Required action 1: In the thread on the PostgreSQL Bulk Loader, which step did zamanganji use in place of the bulk loader to resolve the issue?
Required action 2: From the thread on the PostgreSQL Bulk Loader, list every label that is followed by a colon and a value under the headings "Issue Priority" and "Issue Component", along with the two usernames that appear in the thread.

[Feature Request]: PostgreSQL Bulk Loader needs commit size?

Open zamanganji opened this issue 1 month ago • 1 comments

What would you like to happen?

We are using an MQTT broker to ingest sensor data into the new PostgreSQL database. The Apache HOP (2.9) pipeline runs continuously, and I monitor the incoming data by executing a query. However, I noticed that when the ETL pipeline is running, the newly ingested data is not visible. When the pipeline is stopped, the data appears. I resolved this issue by using the Table Output step instead of the PostgreSQL Bulk Loader, with a commit size of 10. It would be better if PostgreSQL Bulk Loader had a commit size.

Issue Priority

Priority: 3

Issue Component

Component: Database

Nov 27 '25 12:11 zamanganji

Are you expecting a volume that needs a bulk loader? The bulk loader creates a file in the backend and then uses the PostgreSQL COPY command. The command is executed once the input stream finishes and the file is fully created. This is why you are not seeing any records in the DB.

In theory, we could add a splitting option to execute the copy command and split to a new file at a certain "commit size". You could also add a pipeline executor to execute for every X rows and inside the pipeline executor use the Bulk loader. This pipeline will run once per batch of records that is received.

Nov 27 '25 12:11 hansva

Entries supplied:
{"formula": "Mg4ZnO5", "sg": "R-3m", "case": "Au_Zn, substitution level 1/4", "xc": "PBEsol", "substitution energy [eV]": 4.78}
{"formula": "ZrSiC2", "sg": "R3m", "case": "N_C (next to 1 Si), at a (0001) biaxial strain of +3.6% (ordered structure's axes), site fraction 1/14", "xc": "HSE06", "calculated largest spacing between adjacent energy levels near the Fermi level [eV]": 1.790, "calculated HOMO-LUMO energy gap ΔEHL [eV]": 0.000, "total spin magnetic moment of the cell [μB]": 1, "highest spin moment of any atom [μB]": 0.069}
{"formula": "WMoO6", "sg": "Pm", "case": "Ta_W, substitution level 1/4", "xc": "rVV10", "total spin magnetic moment of the cell [μB]": 1, "highest spin moment of any atom [μB]": 0.499}
{"formula": "(11-20)-oriented HgZnS2 surface", "sg": "P3m1", "case": "3.9 Å thick", "xc": "PBE", "conduction band minimum below the vacuum level [eV]": 3.81}
{"formula": "Pd4S", "sg": "P-421c", "case": "(100) surface, 10.2 Å film", "xc": "PBEsol", "surface energy γ [J/m^2]": 1.67}
{"formula": "Mo2S3Te", "sg": "Cm", "case": "sheet, 1 layer", "xc": "LDA", "CBM effective mass [m₀]": 0.50}
{"formula": "Hf6CoNi3Si6", "sg": "Cm", "xc": "r2SCAN", "average bond length from Co to its 4 closest atoms [Å]": 2.298, "average bond length from Ni to its 4 closest atoms [Å]": 2.318}
{"formula": "hP12-tungsten diboride", "case": "P_B (site 2 of 3), substitution level 1/32", "xc": "r2SCAN", "near-Fermi-level density of states (DOS, window half-width ≈ 0.4 eV) [states/eV per atom]": 0.279}
{"formula": "CoNiSi4", "sg": "P4/mmm", "case": "Pt_Ni, substitution level 1/4", "xc": "PET-OMat-S (machine-learned potential)", "substitution energy [eV]": -0.01}
{"formula": "(010)-oriented InGaN2 surface", "sg": "Cm", "case": "5.0 Å thick", "xc": "vdW-DF2", "conduction band minimum below the vacuum level [eV]": 4.99}
{"formula": "(11-20)-oriented NiCu3 surface", "sg": "R-3m", "case": "3.7 Å thick", "xc": "PBE", "calculated energy band gap [eV]": 0.00, "expt.": "bulk Cu0.75Ni0.25 (alloy, Fm-3m): band gap 0 eV (metallic, no gap)"}
{"formula": "SnCd2Se2Te", "sg": "P3m1", "case": "P_Se (next to 3 Cd and 3 Sn), substitution level 1/8", "xc": "PBE", "remark": "doubtful: it includes the strain energy of another functional's geometry", "substitution energy [eV]": 1.16}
DFT results

Formula & Symmetry & System & Theory & Remark & Result \\
\hline
Fe$_{17}$La$_2$ & R$\bar{3}$m, rhombohedral & -1% (0001) biaxial strain & HSE06 & - & magnetic moment 2.34 μB per atom \\
zirconium monosulfide (ZrS) & P6$_3$/mmc, hexagonal & - & RPA@r2SCAN & doubtful: it includes the strain energy of another functional's geometry & formation energy -1.82 eV per atom \\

Written response 1: The Table Output step, with a commit size of 10.

Written response 2:
- Priority: 3
- Component: Database
- zamanganji
- hansva